PINTO BEAN BREAKFAST PATTY MELTS
By á-10254
Ingredients
- 2 Tbsp extra virgin olive oil, divided, plus more for frying
- 3/4 cup diced yellow onion
- 1 cup grated zucchini
- 2 jalapenos, stemmed and minced
- 2 Tbsp minced fresh garlic
- 3-1/2 cups cooked pinto beans
- 3/4 cup plain dry breadcrumbs
- 2 large eggs, beaten
- 2 Tbsp ground cumin
- 2 Tbsp freshly ground black pepper
- 1 tsp ground coriander
- 1 tsp salt
- 7 slices Monterey Jack cheese
- 7 English muffins, sliced, toasted
Details
Preparation
Step 1
Makes 7
Heat 1 tablespoon of the oil in a large heavy-bottomed skillet over medium heat. Add onion and saute until golden, translucent, and fragrant, approximately 5 minutes. Add the zucchini, jalapenos, and garlic and saute for just 2 more minutes. Remove pan from heat.

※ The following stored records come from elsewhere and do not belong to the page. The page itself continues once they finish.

# Properties predicted by machine learning for possibly hypothetical materials (not first-principles results)

ML-DFT (r2SCAN) predicts that palladium gallium oxide (PdGa4O8) [C2/m, #12] has a mean linear thermal expansion at 300 K of 5.1 ppm/K.

ML-r2SCAN, quasi-harmonic to first order predicts that Ru11OSi12 [P3] has a mean linear thermal expansion at 300 K by r2SCAN of 5.5 10⁻⁶/K.

ML-DFT (r2SCAN) gives titanium aluminum carbide (Ti2Al2C3) [R-3m, #166] a mean linear thermal expansion at 300 K of 6.7 ppm/K.

ML-r2SCAN+rVV10, quasi-harmonic to first order gives Ni2ZnS3 [Pnn2] a mean linear thermal expansion at 300 K by r2SCAN of 6.9 10⁻⁶/K.

ML-r2SCAN, quasi-harmonic to first order predicts that HfPt5 intermetallic [F-43m, #216] has a mean linear thermal expansion at 300 K by r2SCAN of 8.8 10⁻⁶/K.

ML-DFT (r2SCAN) predicts that GaH6RhC5N6 [Pmc21, #26] has a mean linear thermal expansion at 300 K of 12.8 ppm/K.

ML-r2SCAN, quasi-harmonic to first order gives Gd2CCl [P63/mmc] a mean linear thermal expansion at 300 K by r2SCAN of 12.8 10⁻⁶/K.

ML-r2SCAN+U predicts that indium titanium niobium oxide (InTiNbO6) [P42nm, #102] has a mean linear thermal expansion at 300 K of 5.9 ppm/K.

ML-DFT (r2SCAN) gives Ag3Co2Pd3S5Sb [I-42m, #121] a mean linear thermal expansion at 300 K of 11.0 ppm/K.

ML-DFT (r2SCAN) predicts that Ba2CaO14SrTa4 [P21212, #18] has a mean linear thermal expansion at 300 K of 9.2 ppm/K.

ML-r2SCAN+rVV10, quasi-harmonic to first order predicts that Y4Bi2S9 [P-3c1] has a mean linear thermal expansion at 300 K by r2SCAN of 6.8 10⁻⁶/K.

ML-r2SCAN, quasi-harmonic to first order gives FePd2Au [I4/mmm] a mean linear thermal expansion at 300 K by r2SCAN of 13.7 10⁻⁶/K.

ML-r2SCAN, quasi-harmonic to first order gives barium scandium aluminum oxide (Ba3ScAl3O9) [P63/mmc, #194] a mean linear thermal expansion at 300 K by r2SCAN of 8.4 10⁻⁶/K.

ML-r2SCAN, quasi-harmonic to first order predicts that HfNi3Ge2 [C2/m] has a mean linear thermal expansion at 300 K by r2SCAN of 10.4 10⁻⁶/K.

ML-DFT (r2SCAN) gives Hf2N2Po [P21/m, #11] a mean linear thermal expansion at 300 K of 7.2 ppm/K.

ML-r2SCAN, quasi-harmonic to first order predicts that Ta5Au4 [I4/m] has a mean linear thermal expansion at 300 K by r2SCAN of 8.6 10⁻⁶/K.

ML-r2SCAN, quasi-harmonic to first order predicts that CoRh3O6 [C2/m] has a mean linear thermal expansion at 300 K by r2SCAN of 7.0 10⁻⁶/K.

ML-r2SCAN+rVV10, quasi-harmonic to first order predicts that SiB6CP6 [R3m] has a mean linear thermal expansion at 300 K by r2SCAN of 3.1 10⁻⁶/K.

ML-r2SCAN+rVV10 predicts that Y3SbTe6 [R-3m] has a mean linear thermal expansion at 300 K of 12.3 ppm/K.

ML-r2SCAN, quasi-harmonic to first order gives TbLaS3 [C2/c] a mean linear thermal expansion at 300 K by r2SCAN of 9.1 10⁻⁶/K.

ML-r2SCAN, quasi-harmonic to first order gives Sc3Ni8Ag intermetallic [R3m, #160] a mean linear thermal expansion at 300 K by r2SCAN of 11.2 10⁻⁶/K.

ML-r2SCAN, quasi-harmonic to first order predicts that TbAs12 [Fm-3m] has a mean linear thermal expansion at 300 K by r2SCAN of 12.3 10⁻⁶/K.

ML-r2SCAN, quasi-harmonic to first order gives tripotassium nitride (K3N) [Pnma, #62] a mean linear thermal expansion at 300 K by r2SCAN of 35.3 10⁻⁶/K.

ML-r2SCAN+rVV10 predicts that Mg2SSe [I-42d, #122] has a mean linear thermal expansion at 300 K of 5.2 ppm/K.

Meanwhile, place the beans in a large, heat-proof bowl and mash with a fork or potato masher. Stir in the breadcrumbs, eggs, cumin, black pepper, coriander, and salt. Fold in the cooked onion mixture. Using a half cup measure, portion off and form seven ‘burgers’. Refrigerate if not using right away.*
Once ready to cook and assemble your melts, heat 1 tablespoon of oil in a large heavy bottomed, lidded skillet over medium heat. Add the patties and cook for 3 to 4 minutes on each side, applying pressure to the top of the patties to flatten once you have a cooked side facing up. Note that you may need to work in batches so as not to overcrowd your pan, so you may need to refresh your oil between batches.
Once patties are crisp on the outside and cooked through, top each with a slice of cheese, replace the lid on the pan and steam just 30 to 60 seconds to melt the cheese. Remove each patty melt to a toasted English muffin bun and serve immediately.
* Note: The patties can be made in advance. Simply separate them with parchment paper so that they don’t stick to each other. Store in the refrigerator until ready to cook and serve.